What the clue? Back in DC, Bush made a statement on this during the Wednesday press conference. Can’t be sure, but this very much sounds like code, a warning to Iraqi Prime Minister Maliki and the Parliament to tread very carefully where US oil interests are concerned:

I’ve directed the Secretary of Energy to travel to Iraq to meet with his counterpart and identify ways we can provide additional support. It’s up to the Iraqis to pass a hydrocarbon law, which they’re now debating. It’s up — for the Iraqi government to decide what to do with the people’s asset. Our advice is to be careful, and to develop it with the people’s interest in mind. [emphasis added]

So what might be the content of this “hydrocarbon law” the Iraqis are supposedly designing for the benefit of “the people’s interests”? I wrote about the move toward PSAs or Production Sharing Agreements for Iraq’s oil last December. The top-level reason the US will stay in Iraq indefinitely is US-centered international oil companies getting PSAs, amounting to concessions for new oil exploration and a significant stake in producing and marketing oil from the existing fields. Control of this incredibly important asset in Iraq will only grow in strategic importance as oil markets tighten over the next few years. The US has not had direct control of spare oil production capacity, or the ability to influence market prices, since the Texas Railroad Commission lost leverage after US peak oil in the early 1970s.

Citing a report called Crude Designs from PLATFORM/, an organization related to the Institute for Policy Studies (IPS), I wrote:

“What the Bush `Victory’ outline forgets to mention is that currently there are highly secretive negotiations being pushed for oil production sharing agreements or PSAs.

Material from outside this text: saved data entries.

# Values estimated by a neural network for possibly hypothetical materials (not calculations)

Task: estimate the ML-r²SCAN result for the amorphous Al2O3–crystalline HfCuTi2 interface, with 2 O/nm² at the interface (remark: a learned potential made the glass).
Answer: unrelaxed work of separation 3.4 J/m²

Task: estimate the ML-r²SCAN result for the amorphous ZrO2–crystalline HfWN2 interface, with 7 O/nm² at the interface (remark: a learned potential made the glass).
Answer: unrelaxed work of separation 4.6 J/m²

Task: estimate the ML-r²SCAN result for the amorphous Al2O3–crystalline Ni3Ti interface, with 7 O/nm² at the interface (remark: a learned potential made the glass).
Answer: unrelaxed work of separation 3.1 J/m²

Task: estimate the ML-r²SCAN result for the amorphous HfO2–crystalline Hf3YN4 interface (remark: a learned potential made the glass).
Answer: unrelaxed work of separation 2.6 J/m²

Q: What does ML-r²SCAN give for the amorphous Al2O3–crystalline Cr3Be interface (remark: a learned potential made the glass)?
A: The unrelaxed work of separation is 2.9 J/m².

Task: estimate the ML-r²SCAN result for the amorphous HfO2–Sc3Ti interface (remark: a learned potential made the glass).
Answer: unrelaxed work of separation 4.3 J/m²

Task: estimate the ML-r²SCAN result for Ru3Ta on amorphous SiO2 (remark: a learned potential made the glass).
Answer: unrelaxed work of separation 1.2 J/m²

Q: What does ML-r²SCAN give for the amorphous HfO2–crystalline Cd interface (remark: a learned potential made the glass)?
A: The unrelaxed work of separation is 0.4 J/m².

Q: What does ML-r²SCAN give for IrSr on amorphous SiO2 (remark: a learned potential made the glass)?
A: The unrelaxed work of separation is 2.0 J/m².

Q: What does ML-r²SCAN give for Zn on amorphous HfO2 with 2 O/nm² between them (remark: a learned potential made the glass)?
A: The unrelaxed work of separation is 2.0 J/m².

Task: estimate the ML-r²SCAN result for Zr3Ru on amorphous Al2O3 (remark: a learned potential made the glass).
Answer: unrelaxed work of separation 3.4 J/m²

Q: What does ML-r²SCAN give for the amorphous SiO2–PtGa interface (remark: a learned potential made the glass)?
A: The unrelaxed work of separation is 0.2 J/m².

Q: What does ML-r²SCAN give for the amorphous SiO2–crystalline HfC interface (remark: a learned potential made the glass)?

A stunning new report from a UK group associated with the Institute for Policy Studies explains in great detail how a massive theft of control of Iraq’s oil is being planned and executed as the touted `democratic’ elections are being used to legitimate US `gains’ from the process:

In October 2005, a new Constitution was accepted in a referendum of the Iraqi population. Like much of the Constitution, the oil policy section is open to some interpretation. Apparently referring to fields not currently in production, it states: “The federal government and the governments of the producing regions and provinces together will draw up the necessary strategic policies to develop oil and gas wealth to bring the greatest benefit for the Iraqi people, relying on the most modern techniques of market principles and encouraging investment”…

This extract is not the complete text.